According to a Pennsylvania Department of Education study released in January 2009, 6% of PA Cyber Charter School graduates required remediation in mathematics and or reading before they were prepared to take college level courses in the Pennsylvania State System of Higher Education or community colleges. This was one of the lowest remediation rates among the Commonwealths public schools.
The school was subject to a grand jury investigation in 2007 regarding using funds improperly (for expenses not related to each individual student). The allegations were: double billing, excessive management fees, questionable payments to building contractors and misuse of tax dollars with regards to the building of a $23.5 million Performing Arts Center.
In 2010, the school reported that 33.4% of its students met federal poverty levels. In 2011, the schools annual report with the Pennsylvania Department of Education noted that 100% of its 268 staff members were certified.

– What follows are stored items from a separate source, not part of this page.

Relaxed structures: Cd3Hg2S4Se

The amount of In in Cd3Hg2S4Se was varied, by putting it in place of one Hg atom (next to 4 S) in cells of 40 and 20 atoms. In each cell the atoms and the lattice relaxed.

In substituting for Hg (next to 4 S) in Cd3Hg2S4Se (R3m), 12.5% In, relaxed in PBE:
{"group": "R3m", "cell": {"a": 8.527, "c": 51.994}, "sites": [["Cd", "3a", 0, 0, 0.6017], ["Cd", "3a", 0, 0, 0.7992], ["Cd", "3a", 0, 0, 0.9991], ["Cd", "9b", 0.1668, 0.3337, 0.9344], ["Cd", "9b", 0.1682, 0.3363, 0.3329], ["Cd", "9b", 0.1682, 0.3363, 0.1316], ["Hg", "3a", 0, 0, 0.2017], ["Hg", "9b", 0.0004, 0.5002, 0.2031], ["Hg", "9b", 0.0078, 0.5039, 0.3981], ["In", "3a", 0, 0, 0.3992], ["S", "3a", 0, 0, 0.3502], ["S", "3a", 0, 0, 0.5524], ["S", "3a", 0, 0, 0.7495], ["S", "3a", 0, 0, 0.9498], ["S", "9b", 0.0014, 0.5007, 0.9505], ["S", "9b", 0.1673, 0.3345, 0.6817], ["S", "9b", 0.1674, 0.3348, 0.8851], ["S", "9b", 0.1699, 0.3397, 0.0813], ["Se", "3a", 0, 0, 0.1491], ["Se", "9b", 0.0006, 0.5003, 0.1506]]}

In substituting for Hg (next to 4 S) in Cd3Hg2S4Se (R3m), 25% In, relaxed in PBE (doubtful):
20
Lattice="-4.2803 0 0 2.1402 -3.7069 0 -2.1402 -1.2356 34.634" pbc="T T T"
Cd -2.14 -3.707 0.091
S -2.14 -3.707 2.626
Cd -2.14 -1.236 3.462
S -2.14 -1.236 6.006
Hg 0 -2.471 6.864
Se 0 -2.471 9.552
Cd -2.14 -3.707 10.526
S -2.14 -3.707 13.086
Hg -2.14 -1.236 13.91
S -2.14 -1.236 16.522
Cd 0 -2.471 17.294
S -4.28 -2.471 19.883
Cd -2.14 -3.707 20.652
S -2.14 -3.707 23.247
Hg -2.14 -1.236 24.015
Se -2.14 -1.236 26.783
Cd -4.28 -2.471 27.704
S -4.28 -2.471 30.369
In -2.14 -3.707 31.239
S -2.14 -3.707 33.851
Relaxed crystal structures

Rb2Zn3GeSb4 (C222), relaxed in r2SCAN+rVV10:
{"group": "C222", "cell": {"a": 6.097, "b": 15.703, "c": 6.107}, "sites": [["Rb", "4k", 0.25, 0.25, 0.2535], ["Zn", "2a", 0, 0, 0], ["Zn", "2b", 0, 0.5, 0], ["Zn", "2c", 0.5, 0, 0.5], ["Ge", "2d", 0, 0, 0.5], ["Sb", "8l", 0.2498, 0.3935, 0.7508]]}

Zr5ZnSb3 (P63/mcm), relaxed in r2SCAN+rVV10:
{"group": "P6_3/mcm", "cell": {"a": 8.608, "c": 5.828}, "sites": [["Zr", "4d", "1/3", "2/3", 0], ["Zr", "6g", 0.2677, 0, 0.25], ["Sb", "6g", 0.6148, 0, 0.25], ["Zn", "2b", 0, 0, 0]]}

U3ZrSb5 (P63/mcm), relaxed in r2SCAN+rVV10:
{"group": "P6_3/mcm", "cell": {"a": 9.334, "c": 6.208}, "sites": [["Sb", "4d", "1/3", "2/3", 0], ["Sb", "6g", 0.2691, 0, 0.25], ["U", "6g", 0.6133, 0, 0.25], ["Zr", "2b", 0, 0, 0]]}

Zr5SnSb3 (Cmcm), relaxed in r2SCAN+rVV10:
{"group": "Cmcm", "cell": {"a": 15.25, "b": 8.751, "c": 5.947}, "sites": [["Zr", "8e", 0.3338, 0, 0], ["Zr", "4c", 0, 0.278, 0.25], ["Zr", "8g", 0.1407, 0.8605, 0.25], ["Sn", "4c", 0, 0.6107, 0.25], ["Sb", "8g", 0.3054, 0.6952, 0.25], ["Sb", "4a", 0, 0, 0]]}

Hf2Zr3SnSb3 (Cmcm), relaxed in r2SCAN+rVV10:
{"group": "Cmcm", "cell": {"a": 15.219, "b": 8.735, "c": 5.893}, "sites": [["Hf", "8e", 0.334, 0, 0], ["Zr", "4c", 0, 0.2794, 0.25], ["Zr", "8g", 0.1414, 0.8598, 0.25], ["Sn", "4c", 0, 0.6113, 0.25], ["Sb", "8g", 0.3056, 0.6948, 0.25], ["Sb", "4a", 0, 0, 0]]}

Hf2Zr3PbSb3 (Cmcm), relaxed in r2SCAN+rVV10:
{"group": "Cmcm", "cell": {"a": 15.26, "b": 8.781, "c": 5.911}, "sites": [["Hf", "8e", 0.3317, 0, 0], ["Zr", "4c", 0, 0.2774, 0.25], ["Zr", "8g", 0.143, 0.8632, 0.25], ["Pb", "4c", 0, 0.6143, 0.25], ["Sb", "8g", 0.306, 0.6959, 0.25], ["Sb", "4a", 0, 0, 0]]}

HfZr4Sb4 (Cmcm), relaxed in r2SCAN+rVV10:
{"group": "Cmcm", "cell": {"a": 15.23, "b": 8.753, "c": 5.909}, "sites": [["Zr", "8e", 0.3341, 0, 0], ["Hf", "4c", 0, 0.2813, 0.25], ["Zr", "8g", 0.141, 0.8591, 0.25], ["Sb", "4c", 0, 0.6103, 0.25], ["Sb", "8g", 0.3059, 0.6942, 0.25], ["Sb", "4a", 0, 0, 0]]}

HfZr4Sb4 (P-6c2), relaxed in r2SCAN+rVV10:
{"group": "P-6c2", "cell": {"a": 8.794, "c": 5.884}, "sites": [["Hf", "2a", 0, 0, 0], ["Zr", "2c", "1/3", "2/3", 0], ["Zr", "6k", 0.3837, 0.0521, 0.25], ["Sb", "2e", "2/3", "1/3", 0], ["Sb", "6k", 0.0549, 0.7224, 0.25]]}

Hf2Zr3Sn2Sb2 (Cmcm), relaxed in r2SCAN+rVV10:
{"group": "Cmcm", "cell": {"a": 15.128, "b": 8.754, "c": 5.922}, "sites": [["Hf", "8e", 0.3334, 0, 0], ["Zr", "4c", 0, 0.2815, 0.25], ["Zr", "8g", 0.1397, 0.86, 0.25], ["Sb", "4c", 0, 0.6109, 0.25], ["Sn", "8g", 0.3052, 0.6944, 0.25], ["Sb", "4a", 0, 0, 0]]}

Hf5Sn2Sb2 (Cmcm), relaxed in r2SCAN+rVV10:
{"group": "Cmcm", "cell": {"a": 15.007, "b": 8.688, "c": 5.894}, "sites": [["Hf", "8e", 0.333, 0, 0], ["Hf", "4c", 0, 0.2838, 0.25], ["Hf", "8g", 0.141, 0.8589, 0.25], ["Sb", "4c", 0, 0.6124, 0.25], ["Sn", "8g", 0.3061, 0.6937, 0.25], ["Sb", "4a", 0, 0, 0]]}

Hf4ZrSn2Sb2 (Cmcm), relaxed in r2SCAN+rVV10:
{"group": "Cmcm", "cell": {"a": 15.033, "b": 8.719, "c": 5.903}, "sites": [["Hf", "8e", 0.3327, 0, 0], ["Zr", "4c", 0, 0.2832, 0.25], ["Hf", "8g", 0.1409, 0.8605, 0.25], ["Sb", "4c", 0, 0.6132, 0.25], ["Sn", "8g", 0.3053, 0.6943, 0.25], ["Sb", "4a", 0, 0, 0]]}
Relaxed structures: ZrTiO4

Biaxial strain was applied to ZrTiO4 in the (010) plane. Positive strain is tensile. Indices refer to the conventional cell of the ordered crystal (Cm). The atoms and the rest of the lattice relaxed, so that the only stress is the imposed one.

ZrTiO4 (Cm), relaxed in PBEsol (Quantum ESPRESSO):
{"group": "Cm", "cell": {"a": 12.687, "b": 3.859, "c": 6.784, "beta": 106.79}, "sites": [["O", "2a", 0.0677, 0, 0.378], ["O", "2a", 0.133, 0.5, 0.7137], ["O", "2a", 0.1372, 0, 0.0037], ["O", "2a", 0.2322, 0.5, 0.3449], ["O", "2a", 0.254, 0, 0.6494], ["O", "2a", 0.3508, 0, 0.2993], ["O", "2a", 0.3784, 0.5, 0.9944], ["O", "2a", 0.4505, 0.5, 0.6315], ["Ti", "2a", 0.1023, 0, 0.7131], ["Ti", "2a", 0.1904, 0, 0.2759], ["Zr", "2a", 0.3028, 0.5, 0.7059], ["Zr", "2a", 0.4007, 0.5, 0.2902]]}

ZrTiO4 (Cm), -2.4% biaxial strain in the (010) plane, relaxed in PBEsol (Quantum ESPRESSO):
{"group": "Cm", "cell": {"a": 12.383, "b": 3.931, "c": 6.621, "beta": 106.79}, "sites": [["O", "2a", 0.0683, 0, 0.3822], ["O", "2a", 0.1289, 0.5, 0.7143], ["O", "2a", 0.1382, 0, 0.0043], ["O", "2a", 0.2301, 0.5, 0.3422], ["O", "2a", 0.2562, 0, 0.6511], ["O", "2a", 0.3537, 0, 0.2987], ["O", "2a", 0.3859, 0.5, 0.9927], ["O", "2a", 0.4479, 0.5, 0.6302], ["Ti", "2a", 0.1012, 0, 0.7104], ["Ti", "2a", 0.1932, 0, 0.2802], ["Zr", "2a", 0.298, 0.5, 0.7051], ["Zr", "2a", 0.3984, 0.5, 0.2886]]}

ZrTiO4 (Cm), -1.2% biaxial strain in the (010) plane, relaxed in PBEsol (Quantum ESPRESSO):
{"group": "Cm", "cell": {"a": 12.535, "b": 3.895, "c": 6.703, "beta": 106.79}, "sites": [["O", "2a", 0.0681, 0, 0.3805], ["O", "2a", 0.1311, 0.5, 0.7139], ["O", "2a", 0.1376, 0, 0.0038], ["O", "2a", 0.2312, 0.5, 0.3436], ["O", "2a", 0.2551, 0, 0.65], ["O", "2a", 0.3521, 0, 0.2991], ["O", "2a", 0.3819, 0.5, 0.9938], ["O", "2a", 0.4493, 0.5, 0.631], ["Ti", "2a", 0.1018, 0, 0.7114], ["Ti", "2a", 0.1917, 0, 0.2778], ["Zr", "2a", 0.3004, 0.5, 0.7054], ["Zr", "2a", 0.3996, 0.5, 0.2897]]}

ZrTiO4 (Cm), +1.2% biaxial strain in the (010) plane, relaxed in PBEsol (Quantum ESPRESSO):
{"group": "Cm", "cell": {"a": 12.839, "b": 3.822, "c": 6.865, "beta": 106.79}, "sites": [["O", "2a", 0.0673, 0, 0.3741], ["O", "2a", 0.1346, 0.5, 0.714], ["O", "2a", 0.1368, 0, 0.0038], ["O", "2a", 0.2329, 0.5, 0.3461], ["O", "2a", 0.253, 0, 0.6493], ["O", "2a", 0.3499, 0, 0.2992], ["O", "2a", 0.3755, 0.5, 0.9945], ["O", "2a", 0.4515, 0.5, 0.6318], ["Ti", "2a", 0.1025, 0, 0.7161], ["Ti", "2a", 0.1892, 0, 0.2745], ["Zr", "2a", 0.3049, 0.5, 0.7067], ["Zr", "2a", 0.4018, 0.5, 0.2899]]}

ZrTiO4 (Cm), +2.4% biaxial strain in the (010) plane, relaxed in PBEsol (Quantum ESPRESSO):
{"group": "Cm", "cell": {"a": 12.992, "b": 3.786, "c": 6.947, "beta": 106.79}, "sites": [["O", "2a", 0.0665, 0, 0.3676], ["O", "2a", 0.1358, 0.5, 0.7146], ["O", "2a", 0.1366, 0, 0.0043], ["O", "2a", 0.2334, 0.5, 0.3473], ["O", "2a", 0.252, 0, 0.6494], ["O", "2a", 0.3494, 0, 0.2991], ["O", "2a", 0.3731, 0.5, 0.994], ["O", "2a", 0.4526, 0.5, 0.6321], ["Ti", "2a", 0.1027, 0, 0.7212], ["Ti", "2a", 0.1882, 0, 0.274], ["Zr", "2a", 0.3069, 0.5, 0.7074], ["Zr", "2a", 0.403, 0.5, 0.2889]]}

ZrTiO4 (Cm), +2.4% biaxial strain in the (010) plane, other dimensions held, relaxed in PBEsol (Quantum ESPRESSO):
{"group": "Cm", "cell": {"a": 12.992, "b": 3.859, "c": 6.947, "beta": 106.79}, "sites": [["O", "2a", 0.0668, 0, 0.3667], ["O", "2a", 0.1352, 0.5, 0.7133], ["O", "2a", 0.1383, 0, 0.0043], ["O", "2a", 0.2343, 0.5, 0.3468], ["O", "2a", 0.2526, 0, 0.6514], ["O", "2a", 0.3505, 0, 0.3001], ["O", "2a", 0.3707, 0.5, 0.994], ["O", "2a", 0.4528, 0.5, 0.6329], ["Ti", "2a", 0.1029, 0, 0.7199], ["Ti", "2a", 0.1895, 0, 0.2743], ["Zr", "2a", 0.3045, 0.5, 0.7067], ["Zr", "2a", 0.4019, 0.5, 0.2895]]}
Relaxed structures from a DFT study of the aqueous cleavage of the Sn-O bond of Sn(OH)3-OGa(OH)2(H2O) (a cluster model of an oxide of In, Ga, Zn or Sn, such as IGZO or ITO) by water; 3 further explicit waters, hydrolysis

They can include metastable forms and fragments. Learned potentials proposed many of the starting structures.

The reactants' complex (1 Ga, 15 H, 11 O and 1 Sn atoms, singlet), relaxed in B3LYP-D4 in a continuum of water:
28
pbc="F F F"
O 2.849 -0.874 -0.415
Ga 2.166 0.696 -1.133
O 1.424 1.771 0.208
O 3.223 1.496 -2.389
O 0.59 -0.115 -1.888
Sn -1.064 -0.964 -0.81
O -0.76 -2.817 -1.554
O -2.019 0.503 2.516
O 0.511 -1.489 0.61
O -2.341 -0.37 -2.261
O -2.409 -1.388 0.669
O 0.805 0.313 2.525
O -1.106 1.078 0.042
H 3.527 -0.728 0.262
H 1.688 2.702 0.161
H -0.13 0.53 2.718
H 2.918 2.392 -2.597
H -1.379 -2.996 -2.279
H -2.819 0.877 2.913
H 1.449 -1.43 0.237
H -2.719 0.499 -2.055
H -2.299 -0.304 2.004
H -2.362 -2.327 0.907
H 1.084 0.965 1.842
H 0.289 0.29 -2.718
H 0.55 -0.878 1.411
H -1.481 1.086 0.962
H -0.183 1.479 0.112

The products' complex (1 Ga, 15 H, 11 O and 1 Sn atoms, singlet), relaxed in B3LYP-D4 in a continuum of water:
28
pbc="F F F"
O 2.396 1.314 0.668
Ga 1.524 0.305 1.948
O -0.144 1.033 2.321
O 2.64 -0.065 3.357
O 0.94 -1.365 1.15
Sn -1.935 -0.45 -1.07
O -3.672 0.474 -1.409
O 1.728 -1.709 -1.31
O -1.334 1.353 0.049
O -0.327 -0.208 -2.242
O -2.433 -2.112 -2.115
O 0.822 2.16 -1.278
O -1.622 -1.382 0.7
H 3.265 0.96 0.429
H -0.09 1.864 2.816
H 1.496 1.894 -0.586
H 2.216 -0.645 4.007
H -3.693 1.336 -0.961
H 0.974 -1.225 -1.743
H -0.937 1.207 0.98
H 0.119 0.652 -2.08
H 1.662 -2.624 -1.623
H -3.333 -2.405 -1.905
H 1.047 3.054 -1.572
H 1.312 -1.543 0.224
H -0.611 1.834 -0.445
H -0.068 -1.407 1.037
H -1.941 -2.299 0.654

Relaxed structures: W3Mo5

Shear strain was applied to W3Mo5 between [001] and [010]. The strain is the decrease of the right angle between them, in hundredths of a radian. Indices refer to the conventional cell of the ordered crystal (C2/m). On the cubic axes of the simpler crystal in which Mo and W aren't told apart, [001] is of the type <111> and [010] is of the type <110>. Only the atoms relaxed in the strained cells.

W3Mo5 (C2/m), +2.25% shear strain between [001] and [010], relaxed in PBEsol (VASP):
{"group": "P-1", "cell": {"a": 2.716, "b": 6.838, "c": 6.864, "alpha": 80.82, "beta": 81.64, "gamma": 83.29}, "sites": [["Mo", "1g", 0, 0.5, 0.5], ["Mo", "2i", 0.249, 0.8747, 0.3753], ["Mo", "2i", 0.2491, 0.3752, 0.8748], ["W", "1a", 0, 0, 0], ["W", "2i", 0.4983, 0.2502, 0.2502]]}

W3Mo5 (C2/m), +4.5% shear strain between [001] and [010], relaxed in PBEsol (VASP):
{"group": "P-1", "cell": {"a": 2.717, "b": 6.825, "c": 6.878, "alpha": 80.83, "beta": 80.81, "gamma": 84.12}, "sites": [["Mo", "1g", 0, 0.5, 0.5], ["Mo", "2i", 0.249, 0.8746, 0.3753], ["Mo", "2i", 0.2492, 0.3752, 0.8749], ["W", "1a", 0, 0, 0], ["W", "2i", 0.4984, 0.2502, 0.2502]]}

W3Mo5 (C2/m), +6.75% shear strain between [001] and [010], relaxed in PBEsol (VASP):
{"group": "P-1", "cell": {"a": 2.718, "b": 6.813, "c": 6.892, "alpha": 80.85, "beta": 79.98, "gamma": 84.95}, "sites": [["Mo", "1g", 0, 0.5, 0.5], ["Mo", "2i", 0.2489, 0.8745, 0.3753], ["Mo", "2i", 0.2493, 0.3752, 0.8749], ["W", "1a", 0, 0, 0], ["W", "2i", 0.4985, 0.2501, 0.2502]]}
Relaxed structures: GeTiO4

In GeTiO4, every O atom was replaced by S or Se. Each began in the structure of GeTiO4, and the atoms and the lattice relaxed within its symmetry.

GeTiSe4 (Cmmm), unstable to distortion according to a learned potential, relaxed in PBE (VASP):
{"group": "Cmmm", "cell": {"a": 8.553, "b": 8.786, "c": 3.797}, "sites": [["Ge", "2b", 0, 0.5, 0], ["Se", "4h", 0.1983, 0.5, 0.5], ["Se", "4i", 0, 0.1916, 0], ["Ti", "2d", 0, 0, 0.5]]}

Relaxed crystal structures

Mg3Ga2S6 (R3), relaxed in r2SCAN:
{"group": "R3", "cell": {"a": 6.847, "c": 18.776}, "sites": [["Mg", "9b", 0.0048, 0.3163, 0], ["Ga", "3a", 0, 0, 0.1697], ["Ga", "3a", 0, 0, 0.5062], ["S", "3a", 0, 0, 0.2916], ["S", "3a", 0, 0, 0.6289], ["S", "3a", 0, 0, 0.9505], ["S", "9b", 0.0366, 0.3352, 0.1314]]}

Mg3Ga2S6 (R-3m), relaxed in r2SCAN:
{"group": "R-3m", "cell": {"a": 3.7, "c": 55.506}, "sites": [["Mg", "3a", 0, 0, 0], ["Mg", "6c", 0, 0, 0.3876], ["Ga", "6c", 0, 0, 0.1178], ["S", "6c", 0, 0, 0.3064], ["S", "6c", 0, 0, 0.0785], ["S", "6c", 0, 0, 0.1978]]}

Relaxed structures: Cd0.5625Mg0.4375Te/Hg0.4375Cd0.5625Te on CdTe(001)

Each layer is strained to the substrate's lattice, and an alloy is one quasirandom cell.

A superlattice of the two layers (Cd27Hg10Mg11Te48), relaxed in r2SCAN:
96
Lattice="9.232 0 0 0 9.232 0 0 0 38.9357" pbc="T T T"
Mg 4.619 4.617 0.824
Cd 9.221 4.622 0.839
Cd 4.621 9.225 0.83
Cd 9.227 9.23 0.837
Te 6.887 4.616 2.449
Te 2.337 4.65 2.423
Te 2.309 9.208 2.468
Te 6.923 9.229 2.489
Cd 2.312 2.325 4.048
Mg 6.925 2.316 4.03
Mg 2.308 6.916 4.05
Mg 6.923 6.912 4.039
Te 4.654 2.339 5.648
Te 9.199 2.341 5.643
Te 4.618 6.885 5.613
Te 9.229 6.883 5.61
Mg 4.624 4.622 7.248
Mg 9.225 4.622 7.249
Cd 4.626 9.219 7.226
Cd 9.223 9.219 7.225
Te 2.309 4.616 8.8
Te 6.924 4.655 8.827
Te 2.31 9.229 8.851
Te 6.924 9.205 8.881
Cd 2.314 2.322 10.464
Cd 6.918 2.33 10.453
Cd 2.316 6.907 10.471
Mg 6.919 6.913 10.462
Te 4.618 2.338 12.108
Te 9.229 2.316 12.087
Te 4.65 6.887 12.08
Te 9.202 6.919 12.056
Mg 4.622 4.621 13.704
Cd 9.219 4.627 13.72
Cd 4.626 9.22 13.69
Cd 9.225 9.224 13.699
Te 6.887 4.62 15.335
Te 2.338 4.655 15.301
Te 2.311 9.2 15.321
Te 6.924 9.229 15.355
Cd 2.317 2.318 16.904
Mg 6.92 2.314 16.9
Mg 2.313 6.921 16.924
Mg 6.916 6.92 16.917
Te 4.647 2.308 18.509
Te 9.208 2.311 18.49
Te 4.615 6.925 18.488
Te 9.229 6.925 18.469
Cd 4.618 4.622 20.136
Hg 9.23 4.623 20.134
Cd 4.617 9.227 20.135
Hg 9.23 9.23 20.133
Te 2.31 4.622 21.77
Te 6.919 4.619 21.781
Te 2.31 9.226 21.768
Te 6.919 9.227 21.778
Hg 2.308 2.308 23.407
Cd 6.926 2.305 23.403
Cd 2.306 6.925 23.411
Cd 6.924 6.924 23.414
Te 4.624 2.307 25.05
Te 9.228 2.312 25.044
Te 0 6.915 25.043
Te 4.614 6.924 25.047
Cd 4.616 0 26.682
Cd 0 4.614 26.686
Cd 4.617 4.616 26.684
Hg 9.231 9.231 26.681
Te 2.31 0.001 28.315
Te 2.308 4.614 28.312
Te 6.925 4.621 28.318
Te 6.919 9.227 28.322
Hg 2.307 2.307 29.957
Hg 6.923 2.307 29.96
Hg 2.308 6.924 29.955
Cd 6.923 6.922 29.96
Te 0 2.307 31.597
Te 4.614 2.308 31.602
Te 4.62 6.925 31.599
Te 9.231 6.925 31.593
Hg 0 0 33.239
Cd 4.614 0 33.231
Hg -0.001 4.616 33.233
Cd 4.615 4.617 33.229
Te 6.914 0.001 34.876
Te 2.313 4.62 34.871
Te 6.916 4.614 34.873
Te 2.315 9.23 34.877
Hg 2.314 2.311 36.515
Cd 6.921 2.308 36.509
Cd 2.311 6.924 36.513
Cd 6.917 6.923 36.504
Te 9.226 2.309 38.146
Te 9.227 6.927 38.133
Te 4.627 2.33 38.169
Te 4.617 6.896 38.156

Per the Pennsylvania Department of Education, one in three recent high school graduates who attend Pennsylvanias public universities and community colleges takes at least one remedial course in math, reading or English.
When the steel mill in Midland, PA closed, a period of decline and population erosion began. In 1986, the Midland Borough School District closed its high school and the students were sent to neighboring school districts on an annual tuition basis. To give these students another option, community and school board members started PA Cyber Charter School. Initially, more than 500 students enrolled in the school. The first graduating class had 17 students. PA Cyber Charter School employs nearly 600 people and has regional offices in Philadelphia, Wexford and Harrisburg.
In 2010, the school reported an Unreserved - Undesignated Fund balance of $2,406,089 and a Reserved - Undesignated Fund balance of $11,415,257.
Special Education students have access to testing, such as Dora/Doma and others, that allows proper academic placing, and students can be given higher or lower grade level course work based on these scores. This allows the student to learn skills they may have missed while in the traditional special education setting.
From January to June 2011, 294 PA Cyber Charter School students took the SAT exams. The average scores were Verbal, 524; Math, 479; Writing, 487.
The students home school district pays tuition to the cyber school. By legislative formula, home districts pay between 90 and 95 percent of what it costs them to educate students in the classroom. The Commonwealth of Pennsylvania no longer provides any relief to public school districts for the funding of cyber charter schools. Previously, the Commonwealth reimbursed public school districts 30 percent of their total payments for this type of education, but has since pulled that reimbursement.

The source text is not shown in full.